Owen: We’re out of goat food.
Jennifer: There’s a whole bag in the driveway.
Owen: You know I can’t carry that down.
Jennifer: If I can carry it, you can definitely carry it.
Owen: Not everyone does CrossFit, Mom.
Jennifer: Owen, you’re 7 inches taller than me and 34 years younger. If I can carry the goat food, you can carry the goat food. If you can’t, that’s pathetic.
Owen, in his loud, aggrieved voice: Mom, that is SO sexist. Just because I’m a guy doesn’t mean I’m all strong and everything. You never tell Isabel that she’s pathetic when she’s not being all strong and stuff.
Claiming physical weakness and crying sexism to foist chores on his middle-aged mother?
This can not stand.
****
Here I go, as promised, eating my words on Prune. Some of them, anyway.
Monday night, I made Gabrielle Hamilton’s braised lamb shoulder with lemons, tomatoes, and cinnamon. I’ve never worked from a recipe that was so oddly written, bossy, affected, minimalist, sensual, and vivid. I have to admit, I thoroughly enjoyed it.
You start by browning lamb shoulder in a “rondeau” (I used a Dutch oven) in “blended oil” (I used vegetable). Snotty of her not to explain these and other terms, but it wasn’t hard to muddle through. Remove the meat to a plate, add cinnamon sticks and 3/4 cup garlic cloves and “stir around in the pan, kind of toasting and picking up the fond in a way.”
Weird prose, no? And yet I could totally see it as I rarely can when working from a conventionally- written recipe.
After this, add a cup of lemon wedges and deglaze the pan, “loosening and scraping up the fond with the juice of the lemon wedges as you crush them with your wooden spoon.”
I’ve never deglazed a pan by crushing lemon wedges with the back of a spoon and I’ve deglazed a lot of pans. So that was interesting and fun.
I’ve never deglazed a pan by crushing lemon wedges with the back of a spoon and I’ve deglazed a lot of pans. So that was interesting and fun.
Once the pan is deglazed, pour in some wine and canned tomatoes (“crushing each one briefly in your fist”), add back the meat, put the “rondeau” in the oven, and four hours later you’re ready to eat. Hamilton: “On the pickup, make sure each portion gets a nice soft, cooked lemon, if you can. And take a good look to see that you haven’t given anyone an all-fat portion.”

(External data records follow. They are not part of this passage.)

## RbTeF5 (space group Ima2)
r2SCAN results
computed band gap: 5.91 eV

Computed values

- Cr1 Fe1 O3 (R$\bar{3}$): r2SCAN+U formation energy -1.95 eV/atom
- Fe1 Ir1 Pd2 (I4/mmm): r2SCAN density 13.43 g/cm³, cohesive energy 4.99 eV/atom, states at Fermi level 0.516 per eV per atom
- V2O5 (C2/m): GW (G₀W₀@r2SCAN) computed band gap 2.92 eV; vs observed: V2O5 (Pmmn): band gap 2.2 eV
- Bi2 Se1 Si2 (P$\bar{3}$): r2SCAN+rVV10 net magnetic moment 0.00 μB/atom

Compound; Symmetry; System; Method; Remark; Calculated band gap [eV]; expt.
Mg3Ir2Ag; -; thin (110)-oriented layer, thickness ≈ 11 Å, indices referred to the ordered cell, Au substituted for the outermost Ag; HSE06; -; 0.00; -
tetragonal FeIn2S4; No. 121; (101)-oriented surface, d_slab = 4.9 Å; HSE06; doubtful; 2.07; bulk FeIn2S4 (alloy, Fd-3m): band gap = 1.45 eV (80 K, optical transmission)
monoclinic Ti2CoIn; No. 12; (100)-oriented surface, d_slab = 12.3 Å; HSEsol; -; 0.00; -
trigonal AlGeTe3; No. 162; -; r²SCAN-L; -; 1.33; -
hexagonal ScIrSn; No. 189; (10-10)-oriented surface, d_slab = 19.5 Å; HSE06; -; 0.00; -
orthorhombic TiTa6W5; No. 71; (001)-oriented surface, d_slab = 13.6 Å; HSE06; -; 0.00; -
monoclinic ordered NbMo3.5W2.5; No. 6; -; r2SCAN; -; 0.00; -
monoclinic Ta2WGe3Si3; No. 5; (001)-oriented surface, d_slab = 19.8 Å; r²SCAN+D3(BJ); -; 0.00; -
rhombohedral ZnInAsSe; No. 160; -; CAM-B3LYP; -; 3.38; -
orthorhombic TaCo6Al5; No. 65; -; HSE06; -; 0.00; -
trigonal Sr3Bi2; No. 164; (11-20)-oriented surface, d_slab = 5.6 Å; HSE06; -; 0.80; -
trigonal Hf3S2SeTe3; No. 157; 2D sheet, layer count 3; r²SCAN+D3(BJ); doubtful: the gap is so narrow that the bands may be crossed or inverted; 0.13; -
monoclinic HfWS4; No. 4; (100)-oriented surface, d_slab = 11.3 Å; HSE06; doubtful: the gap is so narrow that the bands may be crossed or inverted; 0.06; -
tetragonal NaZnAsO4; No. 82; -; HSE06; -; 4.91; -
tetragonal CaIrPtSi2; No. 129; (100)-oriented surface, d_slab = 4.1 Å; HSE06; -; 0.00; -
rhombohedral SnLaBiPbO6; No. 146; -; r2SCAN; -; 2.15; -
Computed values

GGA-PBE run on ZrTaMo (space group Cmmm, no. 65), superlattice, 1/1 stacking finished: density = 10.82 g/cm³, mean distance to the nearest neighbour = 2.720 Å, lattice constant a = 4.946 Å, lattice constant b = 13.85 Å, lattice constant c = 3.297 Å, mean distance from Ta to its 14 nearest neighbours = 3.132 Å
HSE06+D3(BJ)-ATM run on hafnium diselenide, isolated sheet, bilayer, one layer rotated by 180°, Se directly above Se finished: calculated band gap = 1.04 eV
DFT-LDA run on niobium disulfide, isolated sheet, 180°-twisted bilayer with S in the hollow position finished: work function = 6.35 eV
DFT-LDA run on TaVNb₂C₂N₂ (space group Pm, no. 6), superlattice, 2/2 stacking finished: density of states within about 0.4 eV of the Fermi level = 0.556 states/eV per atom
MS2 run on Cs₂Sn₂IBr₄Cl (space group P4/mmm, no. 123), superlattice, 1/1 stacking (remark: doubtful: it includes the strain energy of another functional's geometry) finished: formation energy = -1.31 eV/atom
DFT-LDA run on Ti₂Ni₂SiGe (space group R3m, no. 160), superlattice, 1/1 stacking finished: formation energy = -0.81 eV/atom
PET-OMat-S (machine-learned potential) run on Ta4MoWCo2 (space group P4/mmm), 1 + 1 superlattice finished: shear modulus (Hill average) = 87.37 GPa, Young's modulus (Hill average) = 229.2 GPa
r2SCAN+rVV10 run on indium monoselenide, isolated sheet, bilayer, one layer rotated by 180°, Se directly above Se finished: electron affinity = 4.38 eV
MACE-MPA-0 (machine-learned potential) run on NaLiTaNbO₆ (space group R3, no. 146), superlattice, 1/1 stacking finished: elastic constant C44 = 47.61 GPa, highest zone-centre vibration of the computed cell = 896.0 cm⁻¹, Poisson's ratio (Hill average) = 0.259, longitudinal speed of sound in a polycrystal = 5.561 km/s, transverse speed of sound in a polycrystal = 3.173 km/s, elastic Debye temperature = 460.8 K
PET-OMAD-S+D3(BJ) (machine-learned potential) run on CsCaCl3 (space group P63/mmc) finished: formation energy = -2.42 eV/atom
DFT-LDA run on Pb₃CdTe₄ (space group C2/m, no. 12) finished: volume = 30.7 Å³/atom
GGA-PBE run on alpha-zirconium finished: density of states within about 0.4 eV of the Fermi level = 1.078 states/eV per atom
PBE+D3(BJ) run on ZrSnSe₂S₂ (space group Pm, no. 6), superlattice, 1/1 stacking finished: volume = 24.0 Å³/atom
MS2 run on body-centered cubic tungsten finished: density of states within about 0.4 eV of the Fermi level = 0.464 states/eV per atom
GGA-PBEsol run on matlockite-type BaFBr (space group P4/nmm) finished: formation energy = -3.23 eV/atom
GGA-PBEsol run on AgNi₂In (space group P4/mmm, no. 123) finished: density of states within about 0.4 eV of the Fermi level = 0.538 states/eV per atom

Simulation summary

Task: estimate the DFT (r2SCAN) result for an O atom (bonded to 3 Ga and 1 Zn; to 3 Ga without the defect; 3.78 Å from the defect) at interstitial H (charge -1; as a hydroxyl; nearest metals Zn at 2.1 Å, Ga at 2.3 Å, Ga at 2.5 Å, In at 2.9 Å and In at 3.2 Å) in melt-quenched amorphous InGaZnO4 (quench rate 270 K/ps) (remark: not checked against measurements; a learned potential made the glass; metals trap two of the electrons, and in HSE06 such forms are almost never as stable as charge +1; includes a lasting rearrangement of the glass; without the cell's charged background, about 0.2 eV higher per unit of positive charge; with the core hole its sign may differ).
Answer: initial-state chemical shift of the O 1s binding energy from its mean in the defect-free film 0.28 eV and defect-induced initial-state shift in the O 1s binding energy of the same atom 0.18 eV

Task: estimate the DFT (r2SCAN) result for an O atom (bonded to 1 In, 1 Ga and 2 Zn; 3.71 Å from the defect) at interstitial H (charge +1; as a hydroxyl; nearest metals Zn at 2.3 Å, Zn at 2.3 Å, Zn at 2.5 Å, In at 2.6 Å and In at 2.7 Å) in amorphous indium gallium zinc oxide with an atomic ratio of In:Ga:Zn = 3:1:2 (remark: not checked against measurements; a learned potential made the glass; without the cell's charged background, about 0.2 eV higher per unit of positive charge; with the core hole its sign may differ).
Answer: initial-state chemical shift of the O 1s binding energy from its mean in the defect-free film 0.52 eV and defect-induced initial-state shift in the O 1s binding energy of the same atom 0.28 eV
DFT results

According to r²SCAN, CaMn2P2(11-20) [P-3m1] (t_film = 7.5 Å) has a total magnetic moment per atom of 1.19 μ_B/atom.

DFT results

- NbSi2O6 (P-31m), +1.5% strain along [0001], no Poisson relaxation: PBEsol+DMFT largest long-lived d-shell local moment in the paramagnetic state 0.941 μB, largest instantaneous d-shell magnetic moment 1.474 μB
- Co2AgS4 (Fd-3m), at 7.5 GPa: PBEsol+DMFT largest long-lived d-shell local moment in the paramagnetic state 0.075 μB, largest instantaneous d-shell magnetic moment 1.304 μB, m*/m_band 1.108
- VTiNbS6 (Cm), -1.5% uniaxial strain along [010]: PBEsol+DMFT largest long-lived d-shell local moment in the paramagnetic state 0.721 μB, largest instantaneous d-shell magnetic moment 1.866 μB, m*/m_band 1.441
- Hf2Mn3Fe (R-3m), (10-10) plane strained biaxially by +1.5%: PBEsol+DMFT largest long-lived d-shell local moment in the paramagnetic state 0.875 μB, largest instantaneous d-shell magnetic moment 2.206 μB, m*/m_band 1.876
Calculated properties

compound & space group & case & measured & theory & computed E_gap [eV] \\
\hline
SnGe3Si2N8 & Pm & +0.5% biaxial strain in the (001) plane & - & HSE06@PBE & 3.86 \\
TaSi5C2Ge4 & Pm & - & - & PW91 & 0.00 \\
HfTi2GeO8 & Imm2 & cell parameters taken from HfSn2GeO8 & - & hybrid DFT (HSE06) & 2.71 \\
intermetallic NiFe & P4/nmm & (110) plane strained biaxially by +2%, remaining dimensions unchanged & - & WC & 0.00 \\
BaCu2Se2 (barium copper selenide) & I4/mmm & - & BaCu2Se2 (Pnma): band gap 1.63 eV (diffuse reflectance) & DFT (r2SCAN) & 0.65 \\
HfZrO4 (hafnium zirconium oxide) & P21/c & - & - & DFT (r2SCAN) & 4.25 \\
YCl (yttrium chloride) & - & freestanding sheet & - & WC & 0.00 \\
Cr2WMoN4 (chromium tungsten molybdenum nitride) & P3m1 & (0001) plane strained biaxially by -3%, remaining dimensions unchanged & - & DFT (r2SCAN) & 0.00 \\
cubic LaAlO3 & Pm-3m & -2% uniaxial strain along [110] & unstrained LaAlO3 (amorphous): band gap 5.6 eV & HSE06@PBE & 4.92 \\
CdZnO2 & R3m & - & - & HSE03 & 1.17 \\
SiGe5C2 & P3m1 & - & - & optB88-vdW & 0.00 \\
Hg3Cd3Sb4 (mercury cadmium antimonide) & P-42m & pressurized to 6 GPa & - & DFT-PBE & 0.00 \\
SrMgS2 (strontium magnesium sulfide) & P4/mmm & - & - & PBE0@PBE & 3.22 \\
HfSnO4 (hafnium tin oxide) & Cmmm & uniaxial strain ∥ [001]: +1% & - & PBE0@PBE & 4.59 \\
Na2Zn2O3 (sodium zinc oxide) & P43212 & (100) plane strained biaxially by +2%, remaining dimensions unchanged & - & DFT (LDA) & 1.11 \\
SnPbGe2 (tin lead germanide) & R3m & uniaxial strain ∥ [0001]: +0.5% & - & DFT-PBEsol & 0.00 \\
BC2N & P2221 & pressurized to 4 GPa & BC2N (phase not stated) at ambient pressure: band gap 2.0 eV & HSE06@PBE & 3.37 \\
GeSi2 & P-3m1 & (0001) in-plane biaxial strain of +1.2% & - & PBE0 & 1.86 \\
Tl8C4Te2SeS & R3m & - & - & hybrid DFT (HSE06) & 0.00 \\
WMoSe2Te2 & P-6m2 & - & - & hybrid DFT (HSE06) & 0.72 \\
InB5N6 & R32 & - & - & DFT (LDA) & 3.08 \\
NaLaZr2O6 (sodium lanthanum zirconium oxide) & Cmmm & - & - & DFT (r2SCAN) & 3.20 \\
Si3Ge3N8 & Pm & - & - & HSE06@PBE & 4.66 \\
GaTe (gallium telluride) & - & freestanding sheet & - & GLLB-SC & 2.26 \\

I dislike “on the pickup” and other lines where Hamilton's pretends she’s writing for her restaurant crew. Silly. But the rest of the recipe was intuitive and visual and fresh and I found myself wondering why recipes are generally so gray and voiceless. Seriously, why?
The meat was dark, meltingly tender, intense, superrich, and delicious. Easy. Six ingredients. A week ago I made a 17-ingredient lamb shank recipe from the New York Times that wasn’t half as good. I served the lamb shoulder with bread and salad. Big hit with the family, though I felt stuffed and sluggish the next day because: lamb shoulder.
I'd barely recovered from the lamb shoulder when dinner rolled around again. Last night, I roasted a chicken and made Hamilton’s fennel baked in cream. You cut up fennel, put it in a “hotel pan” (so tediously annoying, those restaurant terms), then mix a pint of heavy cream and some Parmesan and pour over the fennel, “drenching” the vegetables. Dot with butter, cover tightly, bake for an hour, top with additional cheese, bake for thirty minutes more, eat, marvel at how delicious it is, listen to your husband opine that it would be better if you replaced the fennel with potatoes, feel puffy, stuffed, and sick for the next 24 hours because: pint of cream, butter, Parmesan.
Will all the Prune recipes be this fun to cook? Will they all yield more such superb dishes? Will they all be so rich and stuffing?